The leveling of Nature and Man

In many of the reading so far, we’ve seen nature approached as an omnipotent uncontrollable force. The authors have manipulated an Eden like relationship where nature and wilderness are unobtainable and unconquerable. In “Forest-Lodge,” however, Zabolotsky presents man and nature as equal combatting foes, giving more developmental credit to humanity than the previous authors.

In Forest-Lodge Zabolotsky presents multiple moments of conflict between the natural and the domesticated, each of which shows a stalemate between the two forces. The very title of the poem “Forest-Lodge” is an oxymoron, similar to the famous Green Church in the mid-evil poetic epic Sir Gawain and the Green Knight. Forest implies a natural space and wild space, whereas Lodge signifies a manmade artificial dwelling. A “Forest-Lodge” therefore presents a conflict of the two space, man attempting to domesticate a space within the wilderness.

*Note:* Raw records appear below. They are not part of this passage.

Bi₂Al₂CaTe₇ in I4̄
functional: ML-r2SCANh
ε(0): 26.8

Ge₂Al₄Si₅S₁₈ in Cccm
functional: ML-r2SCAN+U and HSE06
ε(0): 8.4

V₂CaO₅ in Pmmn
functional: ML-PBEsol+U
ε(0): 9.5

ordered ZnTe₀.₅S₀.₅ in Pna2₁
functional: ML-r2SCANh
ε(0): 9.2

TiCs₃F₇ in P4/mbm
functional: ML-r2SCAN+U and HSE06
ε(0): 9.9

KF in Pbcm
functional: ML-r2SCAN and r2SCAN+rVV10
ε(0): 5.84

Li₃OCl in P6₃/mmc
functional: ML-r2SCANh
ε(0): 8.5

Hg₂S₉ in P1̄
functional: ML-r2SCAN and r2SCAN+rVV10
ε(0): 9.3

Within ML-r2SCAN+rVV10 with HSE06 band edges, a francium vacancy in Fr2Ni3Se4 (No. 69) (in the growth regime where the defect forms most readily) (remark: further charges may be stable) is found to have a formation energy (E_F = E_g/2) of 0.4 eV.

Within ML-r2SCAN with HSE06 band edges, Co vacancy in Sr2CoTaO6 (Fm-3m) (in the growth that favours it most) (remark: further charges may be stable) is found to have a formation energy (E_F = E_g/2) of 3.4 eV.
tetragonal O4SbSc in P-42_1m by ML-r2SCAN+rVV10 → predicted band gap 2.75 eV
P4/mmm FePt (001) on a P6_3/mmc BN (0001) substrate by ML-r2SCAN+rVV10 (remark: this method failed a lab check) → work of separation 0.54 J/m²
orthorhombic K2Te3Th in Pnma by ML-r2SCAN+rVV10 → predicted band gap 1.87 eV
tetragonal Ga2GeHgP4 in I-4, (101)-oriented surface by ML-r²SCAN → surface energy 0.79 J/m2
monoclinic BaBr2H6N2 in C2/m by ML-r2SCAN+rVV10 → mean electron effective mass 0.40 m_e
amorphous As60Al12Se28 by ML-r2SCAN+rVV10 (remark: a learned potential made the glass) → Young's modulus 28.6 GPa
monoclinic AlCdKTe3 in C2/c by ML-r²SCAN → mean electron effective mass 0.34 m_e
amorphous Al82Na18 oxide by ML-r2SCAN+rVV10 (remark: a learned potential made the glass) → Young's modulus 122 GPa
a-Co12Si84Zr4 (mass density 2.488 g cm⁻³) by ML-r2SCAN+rVV10 (remark: a learned potential made the glass) → Young's modulus 131 GPa
Aem2 Ta3S2(010) on I4/mcm Hf2Si(101) by ML-r2SCAN+rVV10 (remark: this method failed a lab check) → work of separation 1.55 J/m²
GaAs/Al0.625Ga0.375As0.0625P0.9375 heterojunction, strained to GaAs (001) by ML-HSE06 with spin–orbit coupling (remark: this method failed a lab check) → electron barrier from the first layer into the second -0.13 eV
monoclinic CuHf4O32Sr23 in Cm by ML-HSE06 → predicted band gap 3.34 eV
According to ML-r2SCAN meta-GGA, Ba6 Ca2 K1 (P-1, no. 2) has a formation energy of 0.0 eV per atom.

According to ML-r2SCAN meta-GGA, Sn2 Sr3 Zn2 (Immm, no. 71) has a formation energy of -0.6 eV per atom.

At the ML-r2SCAN meta-GGA level, Au2 Mn12 Ti1 U1 Zn1 (P-3m1, no. 164) shows a formation energy of -0.1 eV per atom.

According to ML-r2SCAN meta-GGA, V6Au5In (Immm) has a formation energy of -0.2 eV per atom.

# Learned estimates of DFT results for known or invented materials

We ran ML-r²SCAN on La8PdMg2 (C2/m) and found that its shear modulus is 13.7 GPa.

When CuAu(101) on MgTiO3(0001) (ilmenite structure) is calculated with ML-r2SCAN+rVV10 (remark: this method failed a lab check), the work of separation is 0.80 J/m².

When (MoF2)(C2O4) (P-1, No. 2) is calculated with ML-HSE06, the predicted band gap is 2.52 eV.

We ran ML-HSE06 on LiAg7Sn4Ge4S16 (Pmn21) and found that its electronic permittivity is 6.94.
| Formula | Space group | Functional | Birefringence at long wavelengths |
|---|---|---|---|
| Ge3Sb4CBr32 | I4/mmm | ML-r2SCAN+rVV10 shifted to the HSE06 gap | 0.05 |
| SnCo2Hf2Te | No. 115 | ML-r2SCAN+rVV10 shifted to the HSE06 gap | 0.011 |
| Zr2FeBa4O10 | No. 193 | ML-r2SCAN+U shifted to the HSE06 gap | 0.08 |
| C12H17LiFNO | No. 4 | ML-r2SCAN+rVV10 shifted to the HSE06 gap | 0.12 |
| Fe2Rb2Cl7 | No. 8 | ML-r2SCAN+U+rVV10 shifted to the HSE06 gap | 0.05 |
| As2Se2S | No. 12 | ML-r2SCAN+rVV10 shifted to the HSE06 gap | 1.0 |
| C12H19NNiSi | No. 2 | ML-r2SCAN+rVV10 shifted to the HSE06 gap | 0.20 |
| YTm15O24 | No. 5 | ML-r2SCAN shifted to the HSE06 gap | 0.0013 |
| NiCaO2 | No. 12 | ML-r2SCAN shifted to the HSE06 gap | 0.05 |
| C6H6RuNO3V | P-1 | ML-r2SCAN+rVV10 shifted to the HSE06 gap | 0.18 |
| NbAg3F8 | No. 21 | ML-r2SCAN+rVV10 shifted to the HSE06 gap | 0.07 |
| TlRbSe | No. 62 | ML-r2SCAN+rVV10 shifted to the HSE06 gap | 0.21 |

# Estimates from a network trained on simulations for materials that may not exist (not simulated directly)

Cu (001)/Pd2Si (0001) (Fe2P structure) by ML-r2SCAN+rVV10 (remark: this method failed a lab check) → W_sep 2.96 J m⁻²
non-crystalline Ge38Te43Se19 by ML-r2SCAN+D3 (remark: a learned potential made the glass) → formation energy per atom (ΔEf) -0.01 eV/atom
Estimates, from a fitted model

# ML-estimated band gap [eV]
BAuS2, 2.8
TlTiAsO5, 2.9
Fe0.17Zr0.2Sn0.8Se2, 0.78
Sr2Zn0.7Co0.3Ag2S2O2, 1.9
V2Se2PdS4, 0.65
AsClO2F6, 4.7
Ga0.1In0.9P, 1.5
K3Ge7Al3O20, 5.5
Na4Ge8Sb3I9O12, 2.5
Ba3SnS5, 2.6
Ti2Ag2SbS7, 1.0
Bi8I2O11, 2.6
Li4Sr2Zn(SiN3)2, 3.7
Mn2HfF2(SeO3)2 (Cmce, #64), 3.5
Mg2Nb2V3O9, 0.8
K0.9Na0.1B5PbO9, 3.2
Ga1.96In0.04O3, 4.9
YbSb2S2.8Se1.2, 1.0
CsGdTe2, 2.3
SnGa2Ag2S6, 2.3
Li2Si2P3O12, 8.6
K2Ag0.04Cu0.96SnSe4, 1.5
ZnCu2Sn0.24Ge0.76S4, 2.0
CdSnSb2, 0.09
BaAg2SnTe4, 0.9
BaCu2Sn0.4Ge0.6S4, 2.3
Cs2Gd6Ge3SeI12, 1.9
TiO1.8Te0.2, 1.1
Li3BiO4, 2.9
HoHO2 (R-3m), 5.7
Rb2Ba0.96Eu0.04F6 (Fm-3m, #225), 2.6
ZnSe0.02S0.98, 3.6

Machine-learning estimates for possibly hypothetical materials (not calculations)

Calculations on NaOS (Cmce) (at 300 K) with ML-r2SCAN meta-GGA yield a τ<sub>median</sub> of heat-conducting phonons of 2.8 ps.
Calculations on NaAlPo<sub>2</sub> (P3<sub>1</sub>) (T = 300 K) with ML-r2SCAN+rVV10 yield a τ<sub>median</sub> of heat-conducting phonons of 11 ps.
With ML-r2SCAN+rVV10, we obtain for La<sub>3</sub>NaGeTe<sub>7</sub> (P6<sub>3</sub>) (T = 300 K) a τ<sub>median</sub> of heat-conducting phonons of 16 ps.
With ML-r2SCAN+rVV10, we obtain for Sc<sub>2</sub>TeSe<sub>2</sub> (Immm) (T = 300 K) a τ<sub>median</sub> of heat-conducting phonons of 14 ps.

# Estimates from a network trained on simulations for materials that may not exist

We ran ML-r2SCAN meta-GGA on V₁₅Zn₂SnPtAu₅ [P6̄m2, #187] and found that its plasma frequency is 1.73 eV.

We ran ML-r2SCAN meta-GGA on Ni₂BiS [P6̄m2, #187] and found that its plasma frequency is 4.75 eV.

We ran ML-r2SCAN meta-GGA on Au₂Zn₂As [I4/mmm, #139] and found that its plasma frequency is 6.64 eV.

We ran ML-r2SCAN meta-GGA on BaFe₂Sb₉ [P6/mmm, #191] and found that its plasma frequency is 1.91 eV.

When MoPd₂Si₃ [Pmc2₁, #26] is calculated with ML-r2SCAN meta-GGA, the plasma frequency is 3.46 eV.

When ScNi₂₇Si₂₆ [Pm3̄m, #221] is calculated with ML-r2SCAN meta-GGA, the plasma frequency is 3.77 eV.

We ran ML-r2SCAN meta-GGA on SrZn₇Bi₂P₂ [C2/m, #12] and found that its plasma frequency is 2.79 eV.

We ran ML-r2SCAN meta-GGA on MnCo3Ge2 [P-3m1] and found that its plasma frequency is 4.42 eV.

When Sr₄Al₃Hg₄F₃₀ [Imm2, #44] is calculated with ML-r2SCAN meta-GGA, the plasma frequency is 0.40 eV.

We ran ML-r2SCAN meta-GGA on Ca₈Pd₂Pt [Cm, #8] and found that its plasma frequency is 2.49 eV.

We ran ML-r2SCAN meta-GGA on Ti4Rh2In5 [Pmmm] and found that its plasma frequency is 2.21 eV.

When BaIr2Zn2 [I4/mmm] is calculated with ML-r2SCAN meta-GGA, the plasma frequency is 2.21 eV.

When Ca2LaGa2Sn6GePd2 [C2/m] is calculated with ML-r2SCAN meta-GGA, the plasma frequency is 3.60 eV.

We ran ML-r2SCAN meta-GGA on ordered YPt₂Sn₁.₅Si₀.₅ [P4̄m2, #115] and found that its plasma frequency is 4.63 eV.

We ran ML-r2SCAN meta-GGA on Zn4In2Ga2Pd5 [R3] and found that its plasma frequency is 4.99 eV.

When Pd3Pb2Te2 [Pmmn] is calculated with ML-r2SCAN meta-GGA, the plasma frequency is 2.98 eV.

The representation of animals presents further tension. When the man shoots at “a shaggy creature that loomed at the door,” the mysterious animal’s retreat is juxtaposed with descriptions of the man’s cat springing, “from the sill and hid under the stairs” and the man’s dog growling, “despondently.” The domesticated animals who inhabit a developed space react in fear of nature. Much like the space within forest lodge, they too are separated and distant from their natural and wild beginnings.

Development does not just inhabit natural space but also alters it. As the man shoots at the mysterious creature, “a shot rang out,/ shaking the forest to its foundations.” The man’s gunshot is paralleled to the lighting from the storm earlier in the poem, both being destructive forces but one natural and the other manufactured. Just as the lightning could strike the forest lodge and destroy it, so to can the man fire back at nature.

Zabolotsky leveling of natural and development forces is a novel take on the interaction between Russian culture and the environment. As before we had the perspective of humans being belittled by the grand wilderness, Zabolotsky depicts a combative relationship. Zabolotsky’s “Forest-Lodge” forces consideration of the power of nature in developed spaces, and the continual destruction and domestication of natural spaces.